What the task asks: Working from the line that contains "Answer: E_form -3.66 eV atom⁻¹" down to the last line below, repeat each line exactly.

--- Excerpted records Enclosed Below ---

Calculated properties

Q: What does PBE give for ScInN2 (Pm) (remark: doubtful: it includes the strain energy of another functional's geometry)?
A: The E_form is -0.76 eV atom⁻¹.

Task: estimate the optB88-vdW result for BaSrFeH6 (F-43m).
Answer: volume per atom 12.4 Å³ per atom

Task: estimate the AM05 result for FePtNi2 (Pmmm) (-1.2% biaxial strain in the (001) plane).
Answer: density of states within about 0.2 eV of the Fermi energy 1.010 states/eV per atom, average Fermi velocity 2.792 10⁵ m/s, spin polarisation of the electronic states near the Fermi level -48.25 % and maximum spin magnetic moment on a single atom 2.783 μ_B

Q: What does SevenNet-0 (machine-learned potential) give for InGaSn2O6 (R3)?
A: The shear modulus (VRH average) is 45.37 GPa, the Hill-averaged Young's modulus is 122.8 GPa, the elastic modulus C11 is 219.1 GPa, the elastic modulus C12 is 129.9 GPa, the elastic modulus C13 is 99.76 GPa and the elastic modulus C33 is 177.2 GPa.

Q: What does PBEsol+SOC give for NaAgCl2 (P4/mmm)?
A: The hole conductivity effective mass (directional harmonic mean) is 0.725 m₀.

Q: What does PBEsol give for Ge3Si (P3m1) (+2.4% biaxial strain in the (0001) plane, other dimensions held)?
A: The lowest ω_opt(Γ) (< 0 if imaginary) is 50.50 cm-1.

Q: What does PBE give for Zn2Hg2S3Se (Pmm2)?
A: The longest Se bond length in the first coordination shell is 2.672 Å.

As measured, CoPt (P4/mmm) has a formation enthalpy of -25 kJ/mol (thermochemical compilation).
Q: What does PBE give for L11 CoPt?
A: The E_form is -0.04 eV atom⁻¹.

Task: estimate the MEAM (force field) result for MnFeCo2Ni4 (Pmm2).
Answer: volume per atom 11.3 Å³ per atom

Task: estimate the MACE-MPA-0 (machine-learned potential) result for CrVO3 (R32).
Answer: bulk modulus B 205 GPa

Task: estimate the PBE result for In4PN3 (P-43m).
Answer: shear modulus (VRH average) 41.13 GPa, Hill-averaged Young's modulus 108.1 GPa, elastic modulus C11 131.5 GPa, elastic modulus C12 79.95 GPa, elastic modulus C44 56.26 GPa and Poisson's ratio (Voigt–Reuss–Hill average) 0.314

Q: What does PBEsol give for BaMnAu2 (P4/mmm) (+1% biaxial strain in the (110) plane, other dimensions held)?
A: The mean nearest-neighbour distance is 2.951 Å, the minimum distance from Au to its nearest neighbors is 2.802 Å and the longest Au bond length in the first coordination shell is 2.823 Å.

Q: What does PBEsol give for Pb2HfNbO6 (P4/mmm) (-1.2% biaxial strain in the (110) plane)?
A: The unit cell dimension a is 4.076 Å, the unit-cell edge length c is 8.060 Å, the mass density is 9.700 g/cc, the mean nearest-neighbour distance is 2.182 Å, the minimum distance from Nb to its nearest neighbors is 1.980 Å and the longest Nb bond length in the first coordination shell is 2.038 Å.

Q: What does PET-OMAD-S (machine-learned potential) give for Zn4Se3Te (Cm) (+1% uniaxial strain along [010])?
A: The energy relative to the unstrained structure is 0.566 meV atom⁻¹ and the σ_uniaxial (tensile > 0) is 0.751 GPa.

Q: What does PBEsol give for Sc2TiSiO7 (Cm) (-2.4% biaxial strain in the (001) plane)?
A: The calculated minimum vertical band gap is 4.021 eV.

Task: estimate the LDA result for PbZrO3 (Amm2) (-0.8% biaxial strain in the (010) plane).
Answer: hole conductivity effective mass (directional harmonic mean) 0.524 m₀, energy relative to the unstrained structure 1.310 meV atom⁻¹ and average of the two in-plane principal stresses (tension taken as positive) -1.877 GPa

Task: estimate the revTPSS result for HgAgBrI (P3m1) (at 3 GPa) (remark: doubtful).
Answer: density of states within about 0.4 eV of the Fermi energy 0.498 states/eV per atom

When unstrained CoFe (Pm-3m) is measured, the volume is 11.66 Å³/atom (diffraction).
Task: estimate the MACE-MPA-0 (machine-learned potential) result for CoFe (Cm) (+1.6% uniaxial strain along [100]).
Answer: volume per atom 11.7 Å³ per atom

Q: What does PBEsol give for a 2D sheet of WReS4 (+2% uniaxial strain along a shortest lattice vector, other dimensions held)?
A: The calculated electronic band gap is 0.00 eV.

Q: What does LDA (VWN) give for HfOTe (P-6m2) (on the lattice of PtOTe)?
A: The calculated electronic band gap is 0.00 eV.

Task: estimate the MACE-MPA-0 (machine-learned potential) result for CuAl2B6 (R-3m) (remark: without LO-TO splitting).
Answer: ω_max(Γ) 626 cm-1

Q: What does PBEsol give for Na2SeO3 (P321) (+0.75% biaxial strain in the (0001) plane)?
A: The electron band mass is 1.16 m₀.

Q: What does GFN1-xTB (tight binding) give for Si2CGe (Cm) (-0.5% biaxial strain in the (001) plane)?
A: The density of states within about 0.2 eV of the Fermi energy is 0.360 states/eV per atom, the energy relative to the unstrained structure is 0.221 meV atom⁻¹ and the average of the two in-plane principal stresses (tension taken as positive) is -0.552 GPa.

Task: estimate the PBEsol result for Mg2SiGeO6 (Cm) (+2.25% shear strain between [010] and [100]).
Answer: electron band mass 0.37 m₀

Task: estimate the PBE result for HfNbV2O8 (P2).
Answer: density of states within about 0.4 eV of the Fermi energy 0.442 states/eV per atom, spin polarisation of the electronic states near the Fermi level 98.24 % and maximum spin magnetic moment on a single atom 1.225 μ_B

Q: What does PBEsol give for CdB4Ga (Pmmm)?
A: The E_form is 0.46 eV atom⁻¹.

Q: What does PBE give for monoclinic AlNbO4 (+0.5% uniaxial strain along [100])?
A: The energy relative to the unstrained structure is 0.172 meV atom⁻¹ and the σ_uniaxial (tensile > 0) is 1.029 GPa.

Task: estimate the r2SCAN+rVV10 result for SrO (P4/nmm) (remark: doubtful).
Answer: hole conductivity effective mass (directional harmonic mean) 1.481 m₀

Q: What does PBEsol give for In5Ga3Se8 (C2)?
A: The hole conductivity effective mass (directional harmonic mean) is 0.262 m₀.

Experimentally, unstrained SnSe (Pnma) has a density of 6.179 g/cm³.
Q: What does PBEsol give for rock-salt SnSe (+0.8% biaxial strain in the (001) plane)?
A: The mass density is 6.181 g/cc, the mean nearest-neighbour distance is 2.965 Å, the minimum distance from Sn to its nearest neighbors is 2.965 Å, the longest Sn bond length in the first coordination shell is 2.993 Å and the ε⊥ (normal to the (001) plane) is -0.121 %.

Task: estimate the r2SCAN result for Sc3AlO6 (R3).
Answer: E_form -3.66 eV atom⁻¹

Q: What does SevenNet-0 (machine-learned potential) give for ScAl3O6 (R-3)?
A: The volume per atom is 9.5 Å³ per atom.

--- End of Enclosed Excerpted records ---

Written response:
Answer: E_form -3.66 eV atom⁻¹

Q: What does SevenNet-0 (machine-learned potential) give for ScAl3O6 (R-3)?
A: The volume per atom is 9.5 Å³ per atom.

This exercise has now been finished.